THE FOSDYKE SAGA
The Fosdyke Saga was written originally as a stage play by Alan Plater, based on Bill Tidy’s Daily Mirror cartoon strip about a Lancashire tripe dynasty.
Michael Coveney, in his obituary of Alan Plater in The Guardian earlier this year, referred to:
‘his deliriously funny adaptation of Bill Tidy’s Fosdyke cartoon strip in the Daily Mirror. Plater’s job, said Tidy, was to glue his balloons together, and this he did in The Fosdyke Saga (1975) at the Bush theatre in London and its sequel, Fosdyke Two, the following year.
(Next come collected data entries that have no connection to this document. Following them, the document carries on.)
Orthorhombic TiRuGe2O8 from first principles

TiRuGe2O8 was derived from RuO2 (P42/mnm) by replacing 25% of the Ru by Ti in an ordered pattern, then replacing 66.7% of the Ru by Ge in an ordered pattern.

Method
Structure relaxed by PBE in the program VASP. Also run on that structure: r2SCAN (VASP). Relaxed separately: the machine-learned potential SevenNet-0.

Computing times, on virtual CPUs of a shared server
Method | k-points | One run
PBE (VASP) | 7×7×7 | 3.6 min on 8 CPUs
r2SCAN (VASP) | 7×7×7 | 3.9 min on 8 CPUs
SevenNet-0 | n/a | under 1 s on 1 CPU
One run is the wall time to compute the 12-atom cell from scratch, at fixed geometry with those k-points, plus any analysis of its bands, orbitals and charges, which differs between methods.

The spins were started parallel, and another order may lie lower.

Properties
Property | Method and value
Band gap (eV) | PBE gives 0.07, r2SCAN gives 0.77
Formation energy (eV/atom) | PBE gives −1.781, SevenNet-0 gives −1.788
Spin moment per atom (μB) | PBE gives 0.17, r2SCAN gives 0.17
Volume per atom (Å³) | PBE gives 10.32, SevenNet-0 gives 10.35
Bulk modulus (GPa) | SevenNet-0 gives 199
Harmonic-mean hole mass (m_e) | r2SCAN gives 1.77

The PBE gap is so narrow that the bands may be crossed or inverted.

Stability
At 0 K, SevenNet-0 finds no imaginary vibration at the zone centre. Its PBE energy of mixing from TiRu3O8 and TiGe3O8 in the Immm structure is +20 meV/atom.

Structure
The crystal is orthorhombic (Imm2). Its primitive cell in fractional coordinates:
a, b, c = 5.443, 5.443, 5.443 Å; α, β, γ = 72.28°, 112.84°, 72.09°
O 0.5457 0.193 0.7387
O 0.0634 0.1944 0.2578
O 0.9318 0.807 0.7387
O 0.4522 0.8056 0.2578
O 0.9949 0.6932 0.3018
O 0.5061 0.6931 0.813
O 0.9949 0.3068 0.6881
O 0.5061 0.3069 0.1992
Ti 0.257 0.5 0.757
Ge 0.751 0.5 0.251
Ge 0.5006 0 0.5006
Ru 0.9962 0 0.9962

Both shows, directed by Hull Truck founder Mike Bradwell, toured with great success, The first show concentrated on the growth of the tripe industry during the first world war, and the actor Philip Jackson claimed a place in the Guinness Book of Records, as it was then known, for playing 22 characters, including a prison warder, King George V, a sausage dealer, the Salford Ripper and Baron von Richthoven.’
I saw the play, directed by Mike Bradwell at the Bush theatre, and immediately wanted to produce it for TV.
It didn’t fit into any usual category of theatrical adaptation for BBC television, and caused the Contracts Department a bit of a headache.
“Who are these Bush people and why do we have to pay them any money?” In the end they did, and the money paid for the theatre to install some much needed air- conditioning.
We wanted to keep the idea of a theatre setting and recorded the play with an audience, in the studio theatre of the Haymarket in Leicester.
Mike Newell was recruited to direct this TV version.